Christian Funeral Service for Audrey Darlain Waples
Saturday, March 23, 2019 Text: Revelation 7:9-17
Theme: What the Saints in Heaven Enjoy 19:2117
What do you remember Audrey for? People who are close to us, people whom we’ve known for a time – there’s always something about them that we remember. For Audrey, what is it?
Sometimes I wonder why I remember the things I do. It’s not the “big” things I remember as much as little things, simple things.
For example, when we moved to Missouri in 1992, we lived a little way up Golden Ave. from church. One of the first times I ventured out, I went to see your mom and dad. Early one evening I drove down Campbell before it was a big thoroughfare. At the time there was little built south of James River Frwy. In fact, the freeway ended at Kansas Expwy. No Sams, no Andy’s, no Library, there was a water slide, a nursery, a few businesses on the way to Nixa. Nixa’s population was only 4,000. You boys lived on College St.
The first time I came over the hill and down into the James River Valley where Steinert’s is, I thought, “Wow, that’s pretty!” Believe it or not, there were probably only 3 or 4 other cars on the highway – a far cry from today’s busy road. It was a pleasant drive.
I came into Nixa for the first time and couldn’t find where your parents lived, not too far from the house today. They lived in an apartment, but it didn’t face the street and was tucked back, on the side. Your dad answered and we sat and talked. I don’t remember our conversation other than it was a pleasant visit, and I heard about Shoji Tabuchi for the first time. Your mom and dad were some of the first members I visited after moving here. I won’t forget that.
════════
**What you are asked to do**
Answer these from the funeral service for Audrey Darlain Waples:
1. Which Bible passage is given as the text for the service?
2. In what year did the speaker move to Missouri?
3. Whom did the speaker hear about for the first time during the visit in Nixa?
════════
Surrogate-model predictions (not first-principles results)

We ran ML-r2SCAN on a learned potential's paths on O vacancy diffusion in tetragonal Ba3 O5 S1 Y2 (space group P4/mmm, No. 123) (ion charge: -2, path: the easiest) and found that its migration energy ΔE$_m$ is 0.50 eV. We ran ML-r2SCAN meta-GGA on amorphous W$_{0.74}$Al$_{0.16}$P$_{0.1}$O$_x$ (remark: a learned potential made the glass) and found that its ε(0) is 8.4. When amorphous Y$_{0.44}$Si$_{0.35}$Se$_{0.21}$ is calculated with ML-r2SCAN meta-GGA (remark: a learned potential made the glass), the ε(0) is 17.2. We ran ML-r2SCAN+rVV10 on tetragonal Au2 Cd1 Sm2 (space group P4/mbm, No. 127) and found that its compression modulus is 85 GPa. When Rb3Au2TlSn2 (space group Pm) is calculated with ML-r2SCAN+rVV10, the predicted energy gap is 0.32 eV. We ran ML-HSE06 hybrid DFT on the (010) orthorhombic O8 Po1 Te1 Ti4 Zn2 surface (space group C222, No. 21) (from the bulk band edges) and found that its ionization energy is 5.43 eV. When amorphous Be0.7Hf0.3O1.3 on GaN is calculated with ML-r2SCAN with hybrid band edges (remark: a learned potential made the glass; this method failed a lab check), the conduction-band offset ΔE$_c$ (barrier for electrons) is 2.47 eV. We ran ML-r2SCAN meta-GGA on the (210) monoclinic Al1 Au3 In1 surface (space group P2$_1$/m, No. 11) and found that its work function is 4.52 eV. We ran ML-HSE06 with spin–orbit coupling on GaP0.75Sb0.25/AlAs on GaAs(001) (remark: this method failed a lab check) and found that its conduction band step from the first layer to the second layer is -0.18 eV. When amorphous In$_{0.68}$Ge$_{0.18}$Sn$_{0.14}$O$_x$ is calculated with ML-r2SCAN+rVV10 (remark: a learned potential made the glass), the Young's modulus (Y) is 105 GPa. When amorphous Al46Si31Sr23 oxide is calculated with ML-r2SCAN meta-GGA (remark: a learned potential made the glass), the ε(0) is 7.8. We ran ML-r2SCAN meta-GGA on amorphous B66Mg34 oxide (remark: a learned potential made the glass) and found that its ε(0) is 5.84. We ran ML-r2SCAN meta-GGA on Sr3As8Te3 (space group P21/m) (at 300 K) and found that its lattice thermal conductivity without isotope scattering is 0.89 W/m·K. When the (10$\bar{1}$) monoclinic Ru3 Te5 surface (space group C2/c, No. 15) is calculated with ML-r2SCAN meta-GGA, the ionization energy is 4.77 eV. When amorphous Bi$_{0.92}$Zn$_{0.08}$O$_x$ is calculated with ML-r2SCAN with HSE06's shift (remark: a learned potential made the glass; this method failed a lab check), the predicted Tauc optical gap is 2.94 eV. When monoclinic neodymium orthoantimonate (space group P2$_1$/c, No. 14) is calculated with ML-r2SCAN meta-GGA, the clamped-ion dielectric permittivity ε(∞) is 4.01. When SiO$_2$/HfO$_2$ (amorphous, oxide dipole layer with In/Ga = 50/50) is calculated with ML-r2SCAN meta-GGA (remark: a learned potential made the glass; this method failed a lab check; the HfO2 is largely crystalline), the threshold voltage shift is -0.038 V. When amorphous In$_{0.49}$Al$_{0.37}$Zr$_{0.14}$O$_x$ is calculated with ML-r2SCAN meta-GGA (remark: a learned potential made the glass), the ε(0) is 14.4. We ran ML-HSE06 hybrid DFT on the (010) orthorhombic Ho1 In1 Se5 Sr2 surface (space group Cmc2$_1$, No. 36) (from the bulk band edges) (remark: 4f levels left out) and found that its ionization energy is 6.50 eV. When cubic rubidium bromide (space group Fm$\bar{3}$m, No. 225) is calculated with ML-r2SCAN meta-GGA, the r2SCAN high-frequency relative permittivity is 2.41. When Bi on an amorphous ZrO$_2$ substrate is calculated with ML-r2SCAN meta-GGA (remark: a learned potential made the glass; this method failed a lab check), the EWF is 4.38 eV. When the (210) surface of GdRhAg (space group Pnma) is calculated with ML-r2SCAN+rVV10, the work function is 3.73 eV. We ran ML-r2SCAN meta-GGA on amorphous Si73Pd16Mg11 oxide (remark: a learned potential made the glass) and found that its ε(0) is 5.39. When the (111) cubic In1 Mg1 Pd1 surface (space group F$\bar{4}$3m, No. 216) is calculated with an ML model of the study of adsorption in HSE06+D4 (starting from r2SCAN's structures), the ΔE$_{ads}$(COOH) at the HSE06-D4 level is -1.33 eV.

{"compound": "amorphous Si0.65Ta0.22Y0.13O1.176N0.579", "method": "an ML model of a learned potential", "specific mass [g/cm3]": 4.29}
{"compound": "trigonal Ti3Y4Ac2Rb2Te10(0001)", "space_group": "P3m1", "method": "ML-r²SCAN", "surface energy γ [J m⁻²]": 0.31}
{"compound": "I-42m Cu2CdSnTe4(001) on Pnma Sr3GeO(100)", "method": "ML-r2SCAN+rVV10 with HSE06 band edges", "valence band lineup (Cu2CdSnTe4 measured from Sr3GeO) [eV]": -0.53}
{"compound": "monoclinic Ba6Te5", "space_group": "P2/c", "method": "ML-r2SCAN+rVV10", "predicted band gap [eV]": 0.00}
{"compound": "Fm-3m Mg2Ge(111) on Pnma LaAsTe(001)", "method": "ML-r2SCAN+rVV10 with HSE06 band edges", "valence band lineup (Mg2Ge measured from LaAsTe) [eV]": 0.25}
{"compound": "tetragonal ordered Hg0.5Zn0.5SnSb2", "space_group": "I-4", "method": "ML-r2SCAN+rVV10", "Drude plasma frequency [eV]": 0.77}
{"compound": "trigonal ordered ZrSe0.5S1.5", "space_group": "P3m1", "system": "Nb at the Zr position", "method": "ML-r2SCAN+rVV10 with HSE06 band edges", "remark": "further charges may be stable", "(1+/0) thermodynamic transition level above the valence band edge [eV]": 0.87}
{"compound": "orthorhombic CdLi2GeSe4", "space_group": "Pmn2_1", "method": "ML-r²SCAN", "lattice contribution to the thermal conductivity at 300 K (directional average, single isotope per element, r2SCAN + BTE) [W m⁻¹ K⁻¹]": 3.4}
{"compound": "AgIn4GaSe8", "space_group": "P-42m", "method": "ML-r2SCAN and r2SCAN+rVV10", "high-frequency relative permittivity": 7.29}
{"compound": "InY2N3", "space_group": "Cmc21", "method": "ML-DD-RSH-CAM with spin-orbit coupling", "predicted band gap [eV]": 2.62}
{"compound": "triclinic CdCr2Al4S10", "space_group": "P-1", "method": "ML-r²SCAN", "average linear thermal expansion coefficient at 300 K [10⁻⁶/K]": 8.9}
{"compound": "Ge/Al0.25Ga0.75As0.8125P0.1875 interface, coherently strained to (001)-oriented GaAs", "method": "ML-HSE06+SOC", "remark": "this method failed a lab check", "valence band lineup (Ge measured from Al0.25Ga0.75As0.8125P0.1875) [eV]": 0.79}
{"compound": "β-Al0.5In0.25Ga1.25O3/β-Al1.5In0.25Ga0.25O3 interface, coherently strained to (001)-oriented β-Al0.75In0.25GaO3", "method": "an ML model of a dielectric-dependent hybrid+SOC", "remark": "this method failed a lab check", "conduction band lineup (β-Al1.5In0.25Ga0.25O3 measured from β-Al0.5In0.25Ga1.25O3) [eV]": 0.67}
{"compound": "ML PbI2 on a Pb(111) electrode", "method": "ML-r2SCAN+rVV10", "unrelaxed work of adhesion [J m⁻²]": 0.25}
{"compound": "Cu alloyed with Ca (T = 700 K)", "method": "ML-r²SCAN", "grain-boundary segregation free energy ΔG_seg [eV]": -1.35}
{"compound": "monolayer MoTe2 on Ag(111)", "method": "ML-r2SCAN+rVV10", "unrelaxed work of adhesion [J m⁻²]": 0.78}
{"compound": "orthorhombic SiNaCl(0 1 0)", "space_group": "Pmn2_1", "system": "from the bulk band edges", "method": "ML-r2SCAN+rVV10", "valence band maximum below the vacuum level [eV]": 3.94}
{"compound": "ML MoTe2 on a Sc(0001) electrode", "method": "ML-r2SCAN+rVV10", "unrelaxed work of adhesion [J m⁻²]": 1.64}
{"compound": "orthorhombic HfAg2BaO4", "space_group": "I222", "method": "ML-r2SCAN and r2SCAN+rVV10", "high-frequency relative permittivity": 4.56}
{"compound": "hexagonal Gd2NaH2S2(0001)", "space_group": "P6_3/mmc", "method": "ML-r²SCAN", "vacuum work function [eV]": 1.60}
{"compound": "tetragonal WAl2Ca3Sr6O21", "space_group": "P4/mmm", "method": "ML-r²SCAN", "effective mass (holes) [m_e]": 2.44}
{"compound": "non-crystalline SiMgOxNy (Si:Mg = 70:30, O:N = 93:7)", "method": "ML-r²SCAN", "remark": "a learned potential made the glass", "predicted electronic gap counting tail states [eV]": 3.88}
{"compound": "Ba3(BO3)P", "space_group": "P63/mmc", "system": "P vacancy", "method": "ML-DD-RSH-CAM", "remark": "further charges may be stable", "(1+/0) thermodynamic transition level above the valence band edge [eV]": 2.62}
{"compound": "amorphous Ag5Ge25Se38S32", "method": "ML-r2SCAN with HSE06's shift", "remark": "a learned potential made the glass; this method failed a lab check", "predicted Tauc band gap [eV]": 1.67}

CdAgTiNbO6 (space group F-43m) was studied in ML-HSE (remark: without LO-TO splitting), where its maximum zone-center phonon frequency (no LO-TO splitting) equals 873 cm⁻¹.
Within ML-r²SCAN, K2Lu2Be2Te3S3 (space group P-1) (remark: without LO-TO splitting) is found to have a maximum zone-center phonon frequency (no LO-TO splitting) of 581 cm⁻¹.
Within ML-r²SCAN, Na2BiSbSe4 (space group P21/m) (remark: without LO-TO splitting) is found to have a maximum zone-center phonon frequency (no LO-TO splitting) of 195 cm⁻¹.
HfFe4Al8 (space group I4/mmm) was studied in ML-r²SCAN (remark: without LO-TO splitting), where its maximum zone-center phonon frequency (no LO-TO splitting) equals 419 cm⁻¹.
Within ML-r²SCAN, Tm2(CO3)3 (space group I213) (remark: without LO-TO splitting) is found to have a maximum zone-center phonon frequency (no LO-TO splitting) of 1634 cm⁻¹.
Within ML-r²SCAN, InGaSe3 (space group P3m1) (remark: without LO-TO splitting) is found to have a maximum zone-center phonon frequency (no LO-TO splitting) of 275 cm⁻¹.
KCu2H3Se2O10 (space group C2/m) was studied in ML-r²SCAN (remark: without LO-TO splitting), where its maximum zone-center phonon frequency (no LO-TO splitting) equals 3479 cm⁻¹.
Rb2Tl8Y10HfGe9O40 (space group P1) was studied in ML-HSE (remark: without LO-TO splitting), where its maximum zone-center phonon frequency (no LO-TO splitting) equals 852 cm⁻¹.
Within ML-r²SCAN, Sr4B2ON4 (space group Cmce) (remark: without LO-TO splitting) is found to have a maximum zone-center phonon frequency (no LO-TO splitting) of 1752 cm⁻¹.
KH4C2PO6 (space group P21) was studied in ML-r²SCAN (remark: without LO-TO splitting), where its maximum zone-center phonon frequency (no LO-TO splitting) equals 3275 cm⁻¹.
Ni13Cu3 (space group I-42m) was studied in ML-r²SCAN (remark: without LO-TO splitting), where its maximum zone-center phonon frequency (no LO-TO splitting) equals 309 cm⁻¹.
Eu3Cd3BiAu3O7 (space group Pmmm) was studied in ML-r²SCAN (remark: without LO-TO splitting), where its maximum zone-center phonon frequency (no LO-TO splitting) equals 552 cm⁻¹.
Ca6GeO8 (space group Fm-3m) was studied in ML-r2SCANh (remark: without LO-TO splitting), where its maximum zone-center phonon frequency (no LO-TO splitting) equals 548 cm⁻¹.
Mn3Ir (space group P-4m2) was studied in ML-r²SCAN (remark: without LO-TO splitting), where its maximum zone-center phonon frequency (no LO-TO splitting) equals 269 cm⁻¹.
ordered Al0.25Ga0.75P (space group P-3) was studied in ML-r2SCAN+rVV10 (remark: without LO-TO splitting), where its maximum zone-center phonon frequency (no LO-TO splitting) equals 445 cm⁻¹.
Within ML-r²SCAN, Zn3(PO4)2 (space group P-1) (remark: without LO-TO splitting) is found to have a maximum zone-center phonon frequency (no LO-TO splitting) of 1145 cm⁻¹.
Within ML-r2SCAN+U, Ca4Cu3Mo2O10 (space group P-1) (remark: without LO-TO splitting) is found to have a maximum zone-center phonon frequency (no LO-TO splitting) of 693 cm⁻¹.
LiZn3Cd4InS9 (space group R3m) was studied in ML-r²SCAN (remark: without LO-TO splitting), where its maximum zone-center phonon frequency (no LO-TO splitting) equals 379 cm⁻¹.
GaAs5 (space group Pna21) was studied in ML-r2SCAN+rVV10 (remark: without LO-TO splitting), where its maximum zone-center phonon frequency (no LO-TO splitting) equals 286 cm⁻¹.
Within ML-HSEsol, Ba4In2Ge3Bi6Te14Se5 (space group P-1) (remark: without LO-TO splitting) is found to have a maximum zone-center phonon frequency (no LO-TO splitting) of 209 cm⁻¹.
Np3Ta2CuO12 (space group Cm) was studied in ML-r²SCAN (remark: without LO-TO splitting), where its maximum zone-center phonon frequency (no LO-TO splitting) equals 819 cm⁻¹.
Within ML-r2SCAN+U, Hf3Ni15HgO22 (space group P-1) (remark: without LO-TO splitting) is found to have a maximum zone-center phonon frequency (no LO-TO splitting) of 644 cm⁻¹.
Within ML-r²SCAN, SrThSi2O7 (space group C2) (remark: without LO-TO splitting) is found to have a maximum zone-center phonon frequency (no LO-TO splitting) of 1026 cm⁻¹.
Within ML-r²SCAN, Zr3CrRe2O12 (space group P-3m1) (remark: without LO-TO splitting) is found to have a maximum zone-center phonon frequency (no LO-TO splitting) of 793 cm⁻¹.
Within ML-r²SCAN, Mn2TeSe2S (space group I-42m) (remark: without LO-TO splitting) is found to have a maximum zone-center phonon frequency (no LO-TO splitting) of 301 cm⁻¹.
CaAlF5 (space group C2/c) was studied in ML-r2SCAN+rVV10 (remark: without LO-TO splitting), where its maximum zone-center phonon frequency (no LO-TO splitting) equals 693 cm⁻¹.
FrSiON (space group Cmce) was studied in ML-r2SCANh (remark: without LO-TO splitting), where its maximum zone-center phonon frequency (no LO-TO splitting) equals 1139 cm⁻¹.
Pb3O(InO3)F (space group Cc) was studied in ML-r2SCAN+rVV10 (remark: without LO-TO splitting), where its maximum zone-center phonon frequency (no LO-TO splitting) equals 591 cm⁻¹.
Within ML-r²SCAN, C12H22O6Zn (space group P-1) (remark: without LO-TO splitting) is found to have a maximum zone-center phonon frequency (no LO-TO splitting) of 3262 cm⁻¹.
Cs4Pu2Br3Cl9 (space group P31m) was studied in ML-r2SCAN+rVV10 (remark: without LO-TO splitting), where its maximum zone-center phonon frequency (no LO-TO splitting) equals 279 cm⁻¹.
Within ML-r²SCAN, CaMgGa4Cu2Pt2 (space group P63/mmc) (remark: without LO-TO splitting) is found to have a maximum zone-center phonon frequency (no LO-TO splitting) of 272 cm⁻¹.
La8O8Te3S (space group P4/mmm) was studied in ML-r²SCAN (remark: without LO-TO splitting), where its maximum zone-center phonon frequency (no LO-TO splitting) equals 525 cm⁻¹.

According to ML-r²SCAN+rVV10, amorphous P37Al33Zn30 oxide (remark: a learned potential made the glass) has a formation energy E_f of -2.56 eV per atom. According to ML-r²SCAN+rVV10, a-(Ta2O5)0.585(Ga2O3)0.302(ZrO2)0.113 (remark: a learned potential made the glass) has a formation energy E_f of -2.79 eV per atom. At the ML-r²SCAN+rVV10 level, a-(SiO2)0.78(P2O5)0.134(B2O3)0.085 (remark: a learned potential made the glass) shows a formation energy E_f of -2.74 eV per atom. At the ML-DFT-r2SCAN level, Co91Hf9 metallic glass (at.%) (remark: a learned potential made the glass) shows a formation energy E_f of 0.02 eV per atom. According to ML-r²SCAN+rVV10, a-(Ta2O5)0.364(Al2O3)0.289(ZnO)0.347 (remark: a learned potential made the glass) has a formation energy E_f of -2.87 eV per atom. At the ML-r²SCAN+rVV10 level, a-Sb37Te39Se24 (at.%) (remark: a learned potential made the glass) shows a formation energy E_f of -0.07 eV per atom. At the ML-DFT-r2SCAN level, amorphous Fe59Co20B21 (remark: a learned potential made the glass) shows a formation energy E_f of 0.01 eV per atom. According to ML-r²SCAN+rVV10, a-GeO2 (remark: a learned potential made the glass) has a formation energy E_f of -1.70 eV per atom. According to ML-r²SCAN+rVV10, amorphous Si21Ge17Se41Ta21 (remark: a learned potential made the glass) has a formation energy E_f of -0.37 eV per atom. At the ML-r²SCAN+rVV10 level, a-Al17.3Si12.7P5.3O64.7 (remark: a learned potential made the glass) shows a formation energy E_f of -2.97 eV per atom. According to ML-r²SCAN+rVV10, a-Al0.46Mg0.36Zr0.18O0.765N0.43 (remark: a learned potential made the glass) has a formation energy E_f of -2.46 eV per atom. According to ML-r²SCAN+rVV10, a-(SiO2)0.933(B2O3)0.026(CaO)0.041 (remark: a learned potential made the glass) has a formation energy E_f of -2.97 eV per atom. According to ML-r²SCAN+rVV10, a-Si72B28 (at.%, 2.897 g/cm3) (remark: a learned potential made the glass) has a formation energy E_f of 0.33 eV per atom. At the ML-r²SCAN+rVV10 level, amorphous Si60Ti22Ca18 oxide (remark: a learned potential made the glass) shows a formation energy E_f of -3.12 eV per atom. According to ML-r²SCAN+rVV10, amorphous Sn48In42Co10 oxide (remark: a learned potential made the glass) has a formation energy E_f of -1.78 eV per atom. According to ML-r²SCAN+rVV10, a-(Al2O3)0.62(B2O3)0.26(La2O3)0.12 (remark: a learned potential made the glass) has a formation energy E_f of -3.14 eV per atom. According to ML-r²SCAN+rVV10, a-In36As36Te13Se15 (at.%) (remark: a learned potential made the glass) has a formation energy E_f of -0.22 eV per atom. At the ML-r²SCAN+rVV10 level, amorphous Y59Ta41 oxide (remark: a learned potential made the glass) shows a formation energy E_f of -3.55 eV per atom. According to ML-r²SCAN+rVV10, a-Si21Al10Nb3.4O65.6 (remark: a learned potential made the glass) has a formation energy E_f of -2.99 eV per atom. According to ML-r²SCAN+rVV10, a-Ge31Sb29Se40 (at.%) (remark: a learned potential made the glass) has a formation energy E_f of -0.05 eV per atom. At the ML-r²SCAN+rVV10 level, a-(ZrO2)0.67(HfO2)0.266(Al2O3)0.064 (remark: a learned potential made the glass) shows a formation energy E_f of -3.63 eV per atom. At the ML-r²SCAN+rVV10 level, a-(SiO2)0.728(BaO)0.185(La2O3)0.087 (remark: a learned potential made the glass) shows a formation energy E_f of -3.20 eV per atom. According to ML-r²SCAN+rVV10, amorphous Ti78Co14Zr8 oxide (remark: a learned potential made the glass) has a formation energy E_f of -3.17 eV per atom. According to ML-r²SCAN+rVV10, a-(Nb2O5)0.575(SiO2)0.425 (remark: a learned potential made the glass) has a formation energy E_f of -2.86 eV per atom. At the ML-r²SCAN+rVV10 level, amorphous Si78Nb22 oxide (remark: a learned potential made the glass) shows a formation energy E_f of -2.94 eV per atom. At the ML-r²SCAN+rVV10 level, a-(SiO2)0.78(Nb2O5)0.22 (remark: a learned potential made the glass) shows a formation energy E_f of -2.91 eV per atom. According to ML-r²SCAN+rVV10, amorphous Zn54Hf21In15W10 oxide (remark: a learned potential made the glass) has a formation energy E_f of -2.24 eV per atom. According to ML-r²SCAN+rVV10, a-(SiO2)0.4(ZrO2)0.35(HfO2)0.25 (remark: a learned potential made the glass) has a formation energy E_f of -3.36 eV per atom. According to ML-DFT-r2SCAN, Co65Au23Ni12 metallic glass (at.%) (remark: a learned potential made the glass) has a formation energy E_f of 0.14 eV per atom. According to ML-r²SCAN+rVV10, amorphous Al65Zr19La9Ti7 oxide (remark: a learned potential made the glass) has a formation energy E_f of -3.38 eV per atom. According to ML-r²SCAN+rVV10, a-Ge17Sb6Te32Se45 (at.%) (remark: a learned potential made the glass) has a formation energy E_f of -0.07 eV per atom. According to ML-r²SCAN+rVV10, a-(SiO2)0.68(GeO2)0.32 (remark: a learned potential made the glass) has a formation energy E_f of -2.57 eV per atom.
════════
**Solution to this exercise**
1. Revelation 7:9-17
2. 1992
3. Shoji Tabuchi